View Full Version : Portrait questions
charlie_merrifi
29th of March 2009 (Sun), 19:19
I have a couple of first time portrait shoots coming up and was wondering how you set up for the shoot. Do you take test shots before hand and get your settings adjusted. And if so how. Do you practice with just the background and adjust your settings off that or with a practice model?. Thanks in advanced for the help.
PhantomII
29th of March 2009 (Sun), 20:58
I usually draft one of my cats as a practice model.
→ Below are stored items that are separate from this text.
Values estimated by a neural network for real and hypothetical materials (not simulated directly)

a-SiO<sub>2</sub>/a-HfO<sub>2</sub> (oxide layer: 75% Al + 25% Sc) by ML-r2SCAN (remark: a learned potential made the glass; this method failed a lab check; the HfO2 is largely crystalline) => ΔV<sub>T</sub> 0.070 V
a-SiO<sub>2</sub>/a-HfO<sub>2</sub> (oxide layer: 50% Th + 50% Ti) by ML-r2SCAN (remark: a learned potential made the glass; this method failed a lab check; the HfO2 is largely crystalline) => ΔV<sub>T</sub> -0.218 V
a-SiO<sub>2</sub>/a-HfO<sub>2</sub> (oxide layer: 50% Al + 50% U) by ML-r2SCAN (remark: a learned potential made the glass; this method failed a lab check; the HfO2 is largely crystalline) => ΔV<sub>T</sub> -0.010 V
a-SiO<sub>2</sub>/a-HfO<sub>2</sub> (oxide layer: 75% Na + 25% Sc) by ML-r2SCAN (remark: a learned potential made the glass; this method failed a lab check; the HfO2 is largely crystalline) => ΔV<sub>T</sub> -1.308 V
amorphous SiO<sub>2</sub>/HfO<sub>2</sub> interface with 10.9×10¹⁴ cations per cm² (50% Ba, 50% Tm) added as an oxide layer by ML-r2SCAN (remark: a learned potential made the glass; this method failed a lab check; the HfO2 is largely crystalline) => ΔV<sub>T</sub> -0.888 V
a-SiO<sub>2</sub>/a-HfO<sub>2</sub> (oxide layer: 50% In + 50% Ti) by ML-r2SCAN (remark: a learned potential made the glass; this method failed a lab check; the HfO2 is largely crystalline) => ΔV<sub>T</sub> -0.092 V
a-SiO<sub>2</sub>/a-HfO<sub>2</sub> (oxide layer: 75% Yb + 25% Th) by ML-r2SCAN (remark: a learned potential made the glass; this method failed a lab check; the HfO2 is largely crystalline) => ΔV<sub>T</sub> -0.271 V
a-SiO<sub>2</sub>/a-HfO<sub>2</sub> (oxide layer: 75% Ga + 25% Y) by ML-r2SCAN (remark: a learned potential made the glass; this method failed a lab check; the HfO2 is largely crystalline) => ΔV<sub>T</sub> -0.034 V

They're pretty cooperative about it.
http://fotogeezer.com/gallery2/d/119-2/img_0007.jpg
:lol:
breathless
29th of March 2009 (Sun), 21:05
I have a couple of first time portrait shoots coming up and was wondering how you set up for the shoot. Do you take test shots before hand and get your settings adjusted. And if so how. Do you practice with just the background and adjust your settings off that or with a practice model?. Thanks in advanced for the help.
Can you be more specific? Do you mean in the studio? Are you asking about lighting or camera settings?
rsagusti
29th of March 2009 (Sun), 21:09
Depends who your taking pictures of, adults / kids, where you'll be, are you using natural light only?? flash? studio lights? Are you going outside, or inside studio set up?
timbop
30th of March 2009 (Mon), 17:15
If at all possible, yes you should try to get your exposure settings right ahead of time. Subjects tend to get annoyed if you keep fooling around with settings while they sit there. Chuck gardner has a great suggestion of shooting a white towel and looking at the histogram to get your exposures correct. Basically you adjust your exposure until the spike hits the right edge of the histogram, and yet you can still see the detail of the towels fibers when zooming in:
http://super.nova.org/DPR/
charlie_merrifi
1st of April 2009 (Wed), 00:31
going to be indoors using constant light (non natural) and no flash.
egordon99
1st of April 2009 (Wed), 08:14
Do you mean just the normal lights in the room? Ouch! I wouldn't do that with my fast primes, yet alone f/5.6 lenses.
Best you can hope for is some nice window light coming in to help you out.
Good luck!
going to be indoors using constant light (non natural) and no flash.
charlie_merrifi
1st of April 2009 (Wed), 14:14
I have two flourescent shop lights i use that work pretty well untill i can afford the real deal.